UN defends impartiality of Syria aid

Annie Slemrod

Rédactrice Moyen-Orient

The World Food Programme has hit back strongly at allegations that the UN has allowed its aid operations in Syria to be controlled by the government of Syrian President Bashar al-Assad, emboldening the siege warfare tactics that have become characteristic of the five-year war.

“We act impartially, neutrally and independently, and have contact with all parties to negotiate unimpeded and safe access to all vulnerable people who are in need,” a WFP spokesperson told IRIN by email.

In a Wednesday report, advocacy group The Syria Campaign said the UN had "allowed the Syrian government to direct aid from Damascus almost exclusively into its territories,” pointing out that 96 percent of UN food aid delivered from inside Syria from June 2015-April 2016 (excluding October-December 2015) went to government-controlled areas. The report, based on interviews with current and former UN staff as well as other humanitarians and Syrians living under siege, argues that by relying on permission from the Syrian government for aid access, the UN has lost its impartiality and may be fuelling the conflict.

But the WFP told IRIN that some 30 percent of its assistance is delivered to opposition-controlled areas, through cross-border operations from Turkey and Jordan.

“WFP works to reach all those in need, regardless of areas of control,” the spokesperson said. “Hungry children don’t know or care whether they are in a government-controlled area or opposition-controlled area.

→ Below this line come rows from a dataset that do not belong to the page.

Co(CH3N(CH2)CH2CH2N(CH3)CH3)/CoAl(110) (Al/Co termination) by rev-vdW-DF2 => d_max(Co-N) within the adsorbate 2.21 Å, d_max(C-N) within the adsorbate 1.54 Å, length of the C–C bond in the adsorbed state 1.52 Å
Simulation summary

compound & symmetry & system & functional & remark & maximum power factor per unit relaxation time (PF/τ) at room temperature [×10¹⁰ W/(m K² s)] & maximum power factor per unit relaxation time (PF/τ) at 600 K [×10¹⁰ W/(m K² s)] & maximum power factor per unit relaxation time (PF/τ) at 900 K [×10¹⁰ W/(m K² s)] \\
\hline
SbSeI & Pnma & mobile holes (h⁺) & r²SCAN + spin-orbit coupling & The undoped crystal's own electrons and holes change the coefficient by 10 μV/K or more up to 10¹⁸ per cm³ at 900 K, and the second set's often at heavier doping and lower temperature too. Those values hang on the gap, and on giving electrons and holes the same relaxation time. r2SCAN usually makes a gap too narrow. HSE06 gives these bands a gap of 1.81 eV & 21 & 33 & 42 \\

Calculated properties

Q: What does GGA-PBE give for ordered PtGe0.25Si0.75 (Pm) (uniaxial strain ε = +0.8% along [010])?
A: The lattice parameter a is 5.695 Å, the lattice parameter b is 3.678 Å, the lattice constant c is 6.030 Å, the density ρ is 12.32 g/cc, the mean NN distance is 2.445 Å and the shortest center-to-vertex distance in the Pt coordination polyhedron is 2.416 Å.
TiI4/SiH2Cl2 thermal ALD process for TiSi2 on Si-terminated C49 TiSi2(021) (a < c < b setting), doses: 10 Pa for 2 s then 100 Pa for 10 s, with 5 s purges / a mean-field microkinetic model on RPBE//rev-vdW-DF2 (worse than guessing on published processes) (remark: this model missed its lab check; no growth of TiSi2; that may be false, as this functional puts deposition too far uphill) / net Si loading per cycle at T = 100 °C 0.00 atoms/nm² / net Ti loading per cycle at T = 100 °C 0.00 atoms/nm² / net Si loading per cycle at T = 300 °C -0.063 atoms/nm² / net Ti loading per cycle at T = 300 °C -0.032 atoms/nm²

They just want food and a safe place to live.”

The UN’s aid operations in Syria have been dogged by controversy from the start of the war in 2011, with aid access carefully negotiated, including a series of oft-criticised one-to-one trades into besieged and hard-to-reach areas.

Some besieged areas saw an initial uptick in aid as part of a February agreement by the International Syria Support Group that was also meant to lead to a “cessation in hostilities.” US Secretary of State John Kerry on Wednesday called this truce “frayed”, and work to ensure humanitarian access has not been a resounding success either: by 17 May, the ISSG was calling on the WFP to begin air drops starting 1 June if entry hadn’t yet been granted to areas under siege.

The drops did not go ahead, and the statement was largely seen as a diplomatic move to pressure Assad to allow more convoys into areas his forces control.